**Your assignment**
List every person whom the report on the Chesterfield County school bus attacks identifies by both first and last name, giving each person once.

**Document extract**
- - - -

WATCH: The Chesterfield County School board called law enforcement multiple times while Queen City News Chief Investigator Jody Barr and drone pilot Jack Anderson worked to video record school district buildings from public property. Staff in the administrative offices pulled the panic alarm twice, which caused two separate law enforcement agencies to initiate an emergency response.
The claims against the education department dealt with the state’s failure to protect Angle – and to properly train and supervise bus drivers. The district and the state paid Autumn Angle’s family $2.2 million to settle the lawsuit.
The lawsuit was officially closed in October.
Yow and Angle’s attorney, Patrick McLaughlin, believe the district blamed Sires in the hours following the attacks in an attempt to publicly redirect the blame for what happened to Angle, “An email got sent out pretty quickly letting them (CCSD school board) know about the attacks and pardon the pun, throwing the bus driver under the bus for them. At n point in time did Dr. Goodwin or any other administrator bother to tell the school board we were warned about this two months before,” McLaughlin told QCN.
“So there was not appropriate supervision on the Ruby Elementary School Special Needs bus the day AA (Autumn Angle) was attacked,” McLaughlin asked Dr. Harrison Goodwin during an August 2020 deposition. “Yes, Mr. Sires did not display the kind of supervision that I feel like he should have,” Goodwin replied.
The Chesterfield County Sheriff’s Office charged bus driver Ronnie Sires with unlawful neglect of a child on Nov. 8, three days after the attacks. The investigator accused Sires of failing to “address” why the girl was screaming throughout the bus ride.
Sires’ charge is still pending today.
Emails between Goodwin and the CCSD in the 48 hours following the bus attacks show the superintendent informed his bosses about the attacks, but not about the warning the SCDOE sent the district just two months earlier. CCSD internal records also show Goodwin’s response to the initial SCDOE warning was to suggest his staff perform a “cost analysis” of adding adult attendants to its special needs buses.
Goodwin testified the district didn’t perform that cost analysis between the time of the SCDOE warning and the Nov. 5, 2018 attacks.
“There’s no communication about, hey, ‘We’ve been doing a cost analysis to try to figure out how to put attendants on these buses,” McLaughlin said, “I’m not aware of any record in the in the public record; the minutes of any school board meeting where this issue was ever raised.”

- - - -

**Available data**
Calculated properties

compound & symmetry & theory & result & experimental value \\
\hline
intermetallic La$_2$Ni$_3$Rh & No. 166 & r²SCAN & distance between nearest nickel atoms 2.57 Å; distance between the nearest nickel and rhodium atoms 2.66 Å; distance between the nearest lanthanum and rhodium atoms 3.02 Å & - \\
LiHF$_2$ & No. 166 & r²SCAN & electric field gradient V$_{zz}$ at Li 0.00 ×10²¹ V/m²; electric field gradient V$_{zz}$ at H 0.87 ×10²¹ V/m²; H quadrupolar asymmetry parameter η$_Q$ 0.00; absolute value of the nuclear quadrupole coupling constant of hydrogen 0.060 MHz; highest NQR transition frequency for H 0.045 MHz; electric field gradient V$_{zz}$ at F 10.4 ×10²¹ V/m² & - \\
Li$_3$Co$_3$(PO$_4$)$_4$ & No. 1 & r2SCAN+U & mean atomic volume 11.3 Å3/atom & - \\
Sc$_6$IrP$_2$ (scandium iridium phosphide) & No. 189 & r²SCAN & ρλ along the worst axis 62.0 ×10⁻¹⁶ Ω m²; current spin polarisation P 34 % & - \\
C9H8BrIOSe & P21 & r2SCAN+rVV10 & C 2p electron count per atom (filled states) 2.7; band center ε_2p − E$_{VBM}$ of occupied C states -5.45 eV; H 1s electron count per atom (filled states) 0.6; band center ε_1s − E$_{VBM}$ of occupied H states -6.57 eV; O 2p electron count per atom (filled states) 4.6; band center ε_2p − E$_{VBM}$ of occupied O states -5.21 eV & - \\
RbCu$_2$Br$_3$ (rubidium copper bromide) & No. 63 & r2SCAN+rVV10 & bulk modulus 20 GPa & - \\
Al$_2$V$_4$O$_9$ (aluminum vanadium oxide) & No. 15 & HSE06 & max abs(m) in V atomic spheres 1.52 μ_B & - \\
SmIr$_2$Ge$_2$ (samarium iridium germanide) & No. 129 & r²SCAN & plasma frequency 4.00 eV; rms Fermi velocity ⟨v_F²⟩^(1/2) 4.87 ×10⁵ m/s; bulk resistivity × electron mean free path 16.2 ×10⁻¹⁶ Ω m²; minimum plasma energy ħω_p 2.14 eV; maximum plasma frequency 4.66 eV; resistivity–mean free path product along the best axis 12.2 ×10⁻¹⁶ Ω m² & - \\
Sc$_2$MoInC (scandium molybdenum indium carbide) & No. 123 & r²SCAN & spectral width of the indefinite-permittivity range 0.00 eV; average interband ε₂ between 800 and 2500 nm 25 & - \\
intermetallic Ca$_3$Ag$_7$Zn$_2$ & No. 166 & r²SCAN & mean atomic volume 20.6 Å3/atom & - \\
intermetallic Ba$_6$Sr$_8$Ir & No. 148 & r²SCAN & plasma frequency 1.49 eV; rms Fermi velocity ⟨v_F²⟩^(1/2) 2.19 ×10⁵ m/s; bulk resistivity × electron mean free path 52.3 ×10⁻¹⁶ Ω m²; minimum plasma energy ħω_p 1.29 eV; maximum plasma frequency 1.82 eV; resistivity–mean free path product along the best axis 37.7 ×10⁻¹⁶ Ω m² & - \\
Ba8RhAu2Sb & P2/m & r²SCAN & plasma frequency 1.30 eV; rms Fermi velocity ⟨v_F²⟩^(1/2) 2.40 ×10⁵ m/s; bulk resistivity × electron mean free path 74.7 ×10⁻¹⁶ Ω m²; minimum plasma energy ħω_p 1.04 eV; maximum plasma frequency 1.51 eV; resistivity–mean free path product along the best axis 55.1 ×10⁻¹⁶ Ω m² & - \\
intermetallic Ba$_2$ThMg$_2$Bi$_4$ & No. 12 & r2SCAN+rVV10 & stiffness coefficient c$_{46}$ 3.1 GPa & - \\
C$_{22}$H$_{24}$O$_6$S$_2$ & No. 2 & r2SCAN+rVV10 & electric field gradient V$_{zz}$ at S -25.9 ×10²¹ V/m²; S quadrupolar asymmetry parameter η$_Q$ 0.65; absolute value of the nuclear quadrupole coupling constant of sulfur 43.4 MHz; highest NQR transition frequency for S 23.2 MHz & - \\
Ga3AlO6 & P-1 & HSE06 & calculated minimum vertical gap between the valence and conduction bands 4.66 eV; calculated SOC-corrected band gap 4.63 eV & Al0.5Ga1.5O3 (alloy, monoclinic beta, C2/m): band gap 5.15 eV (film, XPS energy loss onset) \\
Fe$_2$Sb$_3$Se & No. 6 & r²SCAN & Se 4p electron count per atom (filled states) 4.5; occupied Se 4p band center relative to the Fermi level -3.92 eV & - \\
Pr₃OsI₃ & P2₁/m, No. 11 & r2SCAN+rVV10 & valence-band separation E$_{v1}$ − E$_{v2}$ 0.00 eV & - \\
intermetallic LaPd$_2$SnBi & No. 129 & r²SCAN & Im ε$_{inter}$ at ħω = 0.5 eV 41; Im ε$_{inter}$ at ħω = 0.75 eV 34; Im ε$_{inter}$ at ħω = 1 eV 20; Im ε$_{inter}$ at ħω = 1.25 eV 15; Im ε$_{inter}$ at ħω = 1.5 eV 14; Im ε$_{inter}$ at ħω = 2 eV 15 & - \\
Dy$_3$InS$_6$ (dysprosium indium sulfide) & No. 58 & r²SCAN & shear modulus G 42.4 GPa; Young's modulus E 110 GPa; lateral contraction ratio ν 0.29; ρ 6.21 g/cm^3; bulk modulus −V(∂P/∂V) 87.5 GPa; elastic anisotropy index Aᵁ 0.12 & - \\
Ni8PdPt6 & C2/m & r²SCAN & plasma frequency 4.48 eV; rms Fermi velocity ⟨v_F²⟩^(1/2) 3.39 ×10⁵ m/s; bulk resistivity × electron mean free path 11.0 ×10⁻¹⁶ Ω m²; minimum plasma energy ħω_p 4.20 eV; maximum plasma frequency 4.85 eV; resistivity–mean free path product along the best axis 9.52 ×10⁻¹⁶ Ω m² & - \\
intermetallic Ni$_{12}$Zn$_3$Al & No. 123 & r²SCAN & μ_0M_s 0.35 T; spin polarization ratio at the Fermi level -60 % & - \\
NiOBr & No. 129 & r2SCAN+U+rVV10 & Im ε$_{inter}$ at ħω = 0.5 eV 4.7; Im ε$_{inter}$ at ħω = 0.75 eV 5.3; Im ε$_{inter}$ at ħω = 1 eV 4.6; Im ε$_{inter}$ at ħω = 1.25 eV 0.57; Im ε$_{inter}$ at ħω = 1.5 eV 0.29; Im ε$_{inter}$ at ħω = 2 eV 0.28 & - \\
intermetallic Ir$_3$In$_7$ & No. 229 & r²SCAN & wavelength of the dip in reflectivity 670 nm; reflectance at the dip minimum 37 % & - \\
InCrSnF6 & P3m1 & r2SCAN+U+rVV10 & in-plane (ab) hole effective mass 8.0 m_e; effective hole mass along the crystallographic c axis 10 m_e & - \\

- - - -

**Reply to the task**
- Jody Barr
- Jack Anderson
- Autumn Angle
- Patrick McLaughlin
- Harrison Goodwin
- Ronnie Sires